The U.S. is well supplied in crude, with large buildups of stock having occurred over the last 13 weeks. The problem remains with the constraints on refining capacity.
Oil stocks and crude prices have stabilized. June crude futures were trading above $49 in pre U.S. electronic trading. Falling oil stocks are usually a good forecaster of the future general trend in energy. Of course that could change. But for now, the charts are clearly on a downward path, despite looking as if they are ready to bounce. The Amex Oil Index broke below the key 800 support line, and the Philadelphia Oil Service Index closed below 130. See charts below for more details.
The big picture in oil remains technical, with the key are remaining the 200 day moving average, which is near $47, and above which crude futures stopped falling on Friday.
The 200 day line is not a perfect indicator. Indeed, what we expect is a lot of bouncing around near this level for at least a few days. We could even see a snap back rally from the area that could be very convincing and could take prices back above $50. If there is such a rally, though, the most important thing is to see how it resolves.
A break below the 200 day moving average could take oil prices to $40.
History shows that oil moves on supply, not demand. And supply, as of last week was at 10% above the levels at the same time in 2004, the major factor upon which the markets seized to accelerate the recent down trend.
Still, until the 200 day moving averages on futures contracts get taken out convincingly, we remain in a long term up trend in oil, and in our opinion, we are not very likely to see oil below $40 per barrel for some time, unless something very dramatic happens, such as a collapse of the Chinese economy, which as we've stated numerous times (see our archived IQ reports) is a plausible scenario.
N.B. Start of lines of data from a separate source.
First-principles data

Formula & Space group & System & Theory & Remark & Result \\
\hline
a-InGaZnO$_{4}$ with OH coverage of 6.9 nm⁻² & - & O atom (in AlClHO; bonded to H and Al, and to Zn of the surface) of the adsorbed product of the step O-AlCl2* + H2O → O-AlCl(OH)* + HCl (earlier: AlCl3 monomer binds at O-H and loses Cl as HCl), areal coverage of 0.86 per square nanometer & HSE06 ΔSCF on r²SCAN+rVV10 geometries & its lab check passed, but had no case like this; one small patch, and a learned potential made the glass; the surface is metastable, as it has a lower form; the product may have lower forms & O 1s core-level binding energy (CLBE, from the surface's pre-adsorption vacuum level, aligned to one measured peak) 536.65 eV; ΔE$_{B}$(O 1s) relative to the substrate line 2.12 eV \\
free-standing α-Al$_{2}$O$_{3}$(11-20) slab (corundum, R-3c) with 6 cation layers & - & top and bottom surfaces each with 1 additional O bonded as peroxide per 36 Å² in-plane cell, indices in the 4.8 × 4.8 × 13.0 Å basis & r²SCAN+rVV10 & not checked against measurements & layer-averaged cation Bader charge (cation layer 1 from the surface, mean of top and bottom) 2.50 e; layer-averaged cation Bader charge (cation layer 2 from the surface, mean of top and bottom) 2.52 e; layer-averaged cation Bader charge (cation layer 3 from the surface, mean of top and bottom) 2.52 e \\
diamond-cubic Ge & Fd-3m & Au on Ge's site & HSE & an unsure finite-size correction; this method missed its lab check on levels & no-phonon line energy for electron trapping by the defect in charge state 0 0.43 eV \\
unsupported 6-cation-layer (100) slab cleaved from ferroelectric o-ZrO$_{2}$ (Pca21) & - & c as the polar axis, adsorbate-free 1×2 supercell of area 51 Å² containing 1 Sr_Zr and 1 V_O, dopants in the first cation layer from the surface & LDA on r²SCAN+rVV10 geometries & not checked against measurements & E$_{sol}$ vs. SrO (rock salt, consumed) and ZrO$_{2}$ (monoclinic, released) -1.008 eV per Sr; Δ(E$_{vac}$,near − E$_{vac}$,far) on doping (faces near to and far from the dopants) -1.16 eV \\
gaseous bis(bis(trimethylsilyl)amido)tin (Sn(hmds)2) & - & Si atom (bonded to N and 3 C; one of 4 alike), isolated-molecule calculation & RPBE ΔSCF on r²SCAN+rVV10 geometries & - & vacuum-referenced Si 2p3/2 core-level binding energy calibrated against one experimental peak 105.48 eV; ΔBE(Si 2p3/2) vs. gas-phase SiH$_{4}$ (reference Si bonded to 4 H) -1.62 eV \\
In-Ga-Zn oxide (amorphous, 3:1:2 metal atomic ratio) & - & Ga atom (bonded to 4 O at 1.81 to 1.93 Å), quenched sample no. 3, free of defects & LAK on r²SCAN geometries & such values missed their lab check; a learned potential made the glass; the sign means little, as η is near 1 & ⁷¹Ga quadrupolar coupling constant C_Q -14.3 MHz \\
an isolated pair of neutral Ru and Lu atoms & - & lowest electronic state found, relative to the separate atoms & scalar-relativistic Hartree-Fock & not checked against measurements & interaction energy at a separation of 1.4 Å 29.18 eV; interaction energy at a separation of 1.5 Å 17.75 eV; interaction energy at a separation of 1.6 Å 10.80 eV; interaction energy at a separation of 1.8 Å 4.214 eV; interaction energy at a separation of 2 Å 1.672 eV \\
aqueous-phase scission of the germanium–silicon bond in GeH(OH)$_{2}$-SiH$_{3}$ (a molecular model for SiGe) by the HF$_{2}$⁻ ion & - & 3 additional explicit waters, etchant concentration 1 mol/L, associative mechanism, alternative to the lowest-energy path located & ωB97M-V/C-PCM//B3LYP-D4 & this method missed its lab check; ωB97M-V's barriers for Ge and SiGe are far above those from measured etch rates & ΔG‡ at 25 °C (maximum rise in G from the reactants or any prior minimum) 138.3 kJ mol⁻¹ \\
gas-phase reaction SnH2F2 → SnHF2 + H & - & - & r²SCAN-D4//PBE0-D3(BJ) & - & enthalpy of bond dissociation at 298 K 290.7 kJ mol⁻¹ \\
single Fe atom on a suspended 1T-PtSe$_{2}$ monolayer containing a single Pt vacancy & - & - & rev-vdW-DF2 on r²SCAN+rVV10 geometries & not checked against measurements; may not be converged; the atom pulls one of the sheet's from its place; leaving the opening costs more & activation energy for passing through the sheet from above, starting from the landing site 3.92 eV; bottom-to-top penetration barrier (E$_{b}$) from the as-landed adsorbed state 0.64 eV \\
Si-terminated TaSi$_{2}$(10-12) with one Ta atom 0.8 Å below the surface replaced by In & - & indium relaxes away from the ideal site & rev-vdW-DF2 & this method missed its lab check on pure metals & ΔE$_{sub}$ (In from InH$_{3}$(g) − 3/2 H$_{2}$(g), Ta to Ta(s)) -0.62 eV; ΔE$_{seg}$ (this site minus the equivalent site at 4.2 Å depth) -2.92 eV \\
*TiNF$_{3}$ → *TiNF$_{2}$ + *F on the N/Ti-terminated TiN(100) facet & - & - & RPBE//rev-vdW-DF2 & this method puts whole depositions too far uphill & ΔE$_{rxn}$ (species adsorbed separately) 0.41 eV \\
isolated Na⁰–S⁰ atom pair & - & μ < 0 if S is δ−, lowest-energy electronic solution found & scalar-relativistic r²SCAN & - & μ(R = 0.9 Å) -2.32 D; μ(R = 1 Å) -2.29 D; μ(R = 1.1 Å) -2.46 D; μ(R = 1.2 Å) -2.97 D; μ(R = 1.3 Å) -3.84 D; μ(R = 1.4 Å) -4.84 D \\
clean W(100) & - & one impact of a neutral 8 eV He atom, normal incidence, impact parameters 0.46 Å to top-layer W and 1.80 Å to W at depth 1.5 Å, slab at 0 K, depth measured from the topmost host atom, positive inward & r²SCAN molecular dynamics & one trajectory, not a mean & instantaneous slab kinetic energy (t = 20.2 fs) 0.47 eV; instantaneous slab kinetic energy (t = 23.7 fs) 0.46 eV; instantaneous slab kinetic energy (t = 27.2 fs) 0.44 eV; instantaneous slab kinetic energy (t = 30.6 fs) 0.41 eV; instantaneous slab kinetic energy (t = 71.2 fs) 0.13 eV \\
initially bare Al(111), after adsorbing 29.0 H per nm² & - & 0.83 nm² cell & r²SCAN+rVV10 & a rebuilt layer, which a real surface needn't reach & number of back bonds broken in the simulation cell 39 \\
a 3-atom Ti cluster on Cu(111) & - & lowest flat-lying form & r²SCAN+rVV10 & - & minimum Ti–Ti distance within the cluster 2.52 Å; min. distance to a surface copper atom 2.46 Å; cluster net charge from Bader analysis 1.91 e; net Hirshfeld spin moment of the cluster 4.5 μ_B; cluster–substrate binding energy excluding the relaxation of the detached cluster (positive = bound) 8.02 eV \\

Investors should remain wary of the oil market, and should use extreme caution in any exposure there. Aggressive traders should be looking to go both short and long at this point depending on the individual circumstances of each position.
The Philadelphia Oil Service Index (OSX) closed below the 130 area, again stopping just at its key 200 day moving average. For more details on trading the energy sector visit our energy timing page, featuring our highly effective OIH timing model and our Top Ten Energy Stock List.
The Amex Oil Index (XOI) stopped falling, but looks headed to the 740 area, its 200 day moving average, although a bounce is possible.